Yes I evangelise Linux on their.  I've succeeded in getting one
programmer (by trade) into using only Ubuntu at home.

> Alan's comments regarding the provision of detail on what iPlayer does would
> tend to indicate that they've gone out of their way to explain what people
> should expect when they use the software.  But experience should tell us that
> even people we consider competent only really take information to heart when
> they want to.

These are fairly average people who use computers but in the Windows
world.  There is a massive difference between a Windows user and a
Linux user.  How many times have we come across very competent Windows
technicians who are totally lost in Linux.  It's a different world.
Most Windows users skim through the multitude of EULA's and other
agreements.  Why?  Because there are so many of them and life is

> Kevan, fair and valid point about the strength and format of EULA's, but
> something has to be there - even Open Source licences recognise this?

Oh agreed, but I don't bother reading them.  I just want to use the
software and I expect it to do want I want and not something else in
the background (within reason of course).

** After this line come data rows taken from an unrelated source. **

{"formula": "TiSnTaSe6", "sg": "P3m1, trigonal", "case": "Pb_{Sn}, 1-in-4 replacement", "xc": "HSEsol", "density of states N(E) averaged over approximately EF ± 0.4 eV [states/eV per atom]": 0.243}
Computed values

compound  symmetry  case  theory  result
HoNiSi2  Cmcm  (110) facet, spin-unpolarized  DFT (r2SCAN)  electron work function 3.35 eV
Pb8Ge7VF48  P-1  -  DFT (r2SCAN)  formation energy from the elements -2.71 eV atom⁻¹
Mg2CoIr5B2  P4/mbm  -  DFT (r2SCAN)  total magnetic moment per atom 0.00 μB per atom
MnCrF5  C2/c  -  r²SCAN+U  formation energy from the elements -2.99 eV atom⁻¹
layered perovskite BaLa2In2O7  -  -  hybrid DFT (HSE06)  calculated minimum direct band gap 4.09 eV; calculated band-gap energy (incl. SOC) 4.08 eV
Fe5B6  Cmmm  -  DFT (r2SCAN)  maximum local magnetic moment 1.90 μB; magnetization 1.22 T; magnitude of the spin polarisation P at the Fermi energy 45 %; energetic preference for ferromagnetism over the lowest-lying alternative ordering 7 meV per magnetic atom
NaCuZr2F11  P-1  -  r²SCAN+U  bulk elastic modulus 39 GPa
YHf2N3  P63/mmc  -  DFT (r2SCAN)  density 10.70 g/cc; energy relative to competing phases 121 meV/atom; cohesive energy E_c 7.04 eV atom⁻¹; DOS at E_F 0.24 per eV per atom
BaTi6O13 (barium hexatitanate)  P-1  point defect Cl_O  the study of a defect in HSE06 (with r²SCAN's lattice and size correction)  donor level below the CBM (HSE06) 0.67 eV; deepest defect level from the nearest band edge (HSE06) 0.67 eV
Bi2Ge2S5  P-3m1  -  hybrid DFT (HSE06)  calculated minimum direct band gap 1.03 eV
Lu2Ni2Al  Immm  (011) facet, spin-unpolarized  DFT (LDA)  electron work function 3.45 eV
Cu2HgSnTe2Se2  C2  (11-1) facet  r²SCAN+rVV10  surface energy per unit area 0.48 J/m2
NiIrP  Pnma  -  DFT (r2SCAN)  formation energy from the elements -0.43 eV atom⁻¹
Ga7Al24CrN32  Cm  (110) facet  DFT (r2SCAN)  surface energy per unit area 2.24 J/m2
GaSe2  P-1  -  HSE06+D3  calculated band gap 1.32 eV
Ba6Sn2O  P21/c  -  hybrid DFT (HSE06)  calculated band gap 0.00 eV
Sr6GaN5  P63/mcm  -  hybrid DFT (HSE06)  total magnetic moment per atom 0.00 μB per atom
AgNb2Se4  P3m1  -  DFT (r2SCAN)  modulus of elasticity in shear 23 GPa; tensile modulus 58 GPa
S4N2  P42nm  -  evGW0  calculated band gap 3.26 eV
YZr2N3  P-3m1  (01-11) facet  r²SCAN+rVV10  electron work function 2.56 eV
NiPdSi2  P21/m  dilute Ag solute  DFT (r2SCAN)  dissolution energy of silver 1.08 eV; enthalpy of solution of Ag at saturation 1.08 eV; Ag impurity relaxation volume Ω_rel 4.2 Å³
NbPdB  Cmcm  (010) facet  DFT (r2SCAN)  adsorption energy of CO calculated with the r²SCAN functional -1.38 eV
GaVO4 (gallium vanadate)  I-4  point defect Zr_Ga  the study of a defect in HSE06 (with r²SCAN's lattice and size correction)  donor level below the CBM (HSE06) 1.31 eV; HSE06 acceptor ionisation energy of the defect, measured from the top of the valence band 4.34 eV; deepest defect level from the nearest band edge (HSE06) 1.31 eV
Sc3Mg4Al  P4mm  -  DFT (r2SCAN)  formation energy from the elements -0.15 eV atom⁻¹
Calculated properties

We ran HSE on niobium replacing titanium (NbTi) in Cr2O4Ti (C2/c) (1 of 4 replaced) and found that its computed max. energy gap near EF is 1.536 eV, its computed highest occupied to lowest unoccupied eigenvalue gap is 1.388 eV, its cell spin magnetic moment is 1 μB and its largest single-site spin moment (m_max) is 3.174 μB.
In experiments on undoped CaO (Fm-3m), the band gap is 7.0 eV. We ran HISS on Te substituting for Ca in rock-salt CaO (Fm-3m) (1 in 16) (remark: doubtful: the run may have ended in a false, metastable or unconverged electronic or spin state) and found that its computed max. energy gap near EF is 2.108 eV, its computed highest occupied to lowest unoccupied eigenvalue gap is 2.108 eV, its cell spin magnetic moment is 2 μB and its largest single-site spin moment (m_max) is 0.565 μB.
We ran r²SCAN+D3(BJ) on zinc replacing mercury (ZnHg) in As3BrHg2 (C2/c) (1 of 12 replaced) and found that its computed max. energy gap near EF is 1.182 eV and its computed highest occupied to lowest unoccupied eigenvalue gap is 1.182 eV.
We ran r²SCAN on RbAuF6 (R-3) and found that its computed max. energy gap near EF is 2.680 eV and its computed highest occupied to lowest unoccupied eigenvalue gap is 2.680 eV.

Calculated properties

With r²SCAN, we obtain for Na2CoO2 (Pnma) a highest magnetic moment on any atom of 2.16 μ_B, a net magnetization of 0.00 T and an energy of the lowest non-ferromagnetic order relative to the ferromagnetic state of -83.5 meV per magnetic atom. Calculations on OsCaK2O6 (Fm-3m, No. 225) with PBE yield an average volume per atom of 14.8 A^3/atom. With PBE, we obtain for Sr2Sn (P-62m) a net magnetic moment μ of 0.00 μ_B/atom. With HSEsol, we obtain for LaTlCs2I6 (Fm-3m, No. 225) a net magnetic moment μ of 0.00 μ_B/atom.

First-principles data

DD-PBE0 on HSE06 geometries run on c-silicon, Feᵢ-In_Si associate, charge +1, spin 2, about Cs symmetry, nucleus: Si with 4 Si at 2.35 to 2.40 Å and 1 Fe at 2.74 Å, 2.74 Å from the atom with the most spin, mean of 2 alike finished: net spin on the atom (in its Voronoi cell) = 0.036 electrons
HSE06 run on 4H-silicon carbide, Ni_Si defect, 4H polytype, charge -1, spin 3/2, on the hexagonal site of Si, about C3v symmetry, nucleus: Ni with 4 C at 1.97 to 1.99 Å, part of the defect and with the most spin finished: net spin on the atom (in its Voronoi cell) = 1.735 electrons, net s spin on the atom (in its PAW sphere) = 0.003 electrons, net p spin on the atom (in its PAW sphere) = 0.089 electrons, net d spin on the atom (in its PAW sphere) = 1.499 electrons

DFT results

[r2SCAN, with independent particles] NbFe₂B₄ (No. 71): Im(ñ) of the film at 193 nm = 2.13, thin-film refractive index (n) at λ = 193 nm = 2.26, thickness giving an optical density (OD) of 3 at a wavelength of 193 nm = 49 nm
[DFT-r2SCAN] La₃Ta₂N₆ (101) surface (No. 139): γ_surf = 1.3 J m⁻²
[DFT-r2SCAN] Pt₃Si₂ (131) surface (No. 63): γ_surf = 1.4 J m⁻²
[HSE06 with spin-orbit coupling where it matters, at 300 K] ZnAlSbTe (No. 31): HSE06 hole DOS mass = 0.48 m₀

First-principles data

tetragonal Ni₂O(PO₄) (space group I4₁/amd) by r2SCAN -> V/N 10.3 A^3/atom
Cu₂Cd₀.₇₅Co₀.₂₅SnS₄ (space group I4̄2m), configurationally random alloy by r2SCAN -> V/N 20.7 A^3/atom
TiₓTa₁₋ₓC (x = 0.233) (space group Fm3̄m), configurationally random alloy by r2SCAN -> V/N 10.9 A^3/atom
AlV2O4 (space group I41/amd) by r2SCAN -> V/N 10.0 A^3/atom [lab value: AlV2O4 (Fd-3m): volume 9.82 Å³/atom (diffraction)]
TlSe-type InGaTe₂ (space group I4/mcm) by r²SCAN+rVV10 -> V/N 29.8 A^3/atom
ZnSn0.625Ge0.375As2 (space group I-42d), random alloy by r²SCAN+rVV10 -> V/N 23.9 A^3/atom
rhombohedral BaCaRhGa (space group R3m) by r²SCAN+rVV10 -> V/N 32.0 A^3/atom
Gd0.25Bi0.75VO4 (space group I41/amd), random alloy by r2SCAN -> V/N 14.2 A^3/atom
rhombohedral LaCo (space group R3̄m) by r²SCAN+rVV10 -> V/N 25.2 A^3/atom
GdCu2 (space group Imma) by r2SCAN -> V/N 17.9 A^3/atom
orthorhombic AgAu₂GeS₄ (space group I222) by r²SCAN+rVV10 -> V/N 21.4 A^3/atom
(InₓSc₁₋ₓ)₂O₃ (x = 0.625) (space group Ia3̄), configurationally random alloy by r2SCAN -> V/N 12.7 A^3/atom
Ba4Ru3O10 (space group Cmce) by r2SCAN -> V/N 14.8 A^3/atom
FePt₁₋ₓPdₓ (x = 0.75) (space group P4/mmm), configurationally random alloy by r2SCAN -> V/N 13.8 A^3/atom
C5H7AgO2 (space group P21/c) by r²SCAN+rVV10 -> V/N 8.7 A^3/atom
trigonal Ca₂Ni₃CuSi₂ (space group P3m1) by r2SCAN -> V/N 17.0 A^3/atom
cubic Gd₃Al₅O₁₂ (space group Ia3̄d) by r2SCAN -> V/N 11.1 A^3/atom
W3O7(PO4) (space group P212121) by r²SCAN+U -> V/N 13.8 A^3/atom [lab value: volume 13.63 Å³/atom (diffraction)]
C8H7NdO9 (space group P-1) by r²SCAN+rVV10 -> V/N 9.5 A^3/atom
ZrGeSi (space group Cmcm), configurationally random alloy by r2SCAN -> V/N 17.5 A^3/atom
FeₓNi₁₋ₓSi (x = 0.25) (space group P2₁3), configurationally random alloy by r2SCAN -> V/N 10.9 A^3/atom
triclinic Li₈NbO₆ (space group P1̄) by r2SCAN -> V/N 8.6 A^3/atom
LuₓBi₁₋ₓVO₄ (x = 0.625) (space group I4₁/amd), configurationally random alloy by r2SCAN -> V/N 13.3 A^3/atom
orthorhombic LaTa₃O₉ (space group Pnma) by r2SCAN -> V/N 12.2 A^3/atom [lab value: volume 12.11 Å³/atom (diffraction)]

> Are software installs/removals more or less well behaved on non-Windows
> platforms.  I honestly don't know, but I think it would be fair to say that
> there could be equally badly implemented apps installers/removers on other
> O/S?

Generally speaking Linux installs do normally go into one place.
Before anybody jumps on that one I know damn well that there are
exceptions.  Compared to a typical Windows install though any Linux
program is absolutely golden.  That's why there is a thriving market
in the Windows world for uninstall cleaner software.  A program get
installed in Windows and it drops bits all over the place like a dog
shedding hair in moulting season.  Try to keep that install in one
place and quite often the program will not run properly (this I have a
lot of personal experience of unfortunately).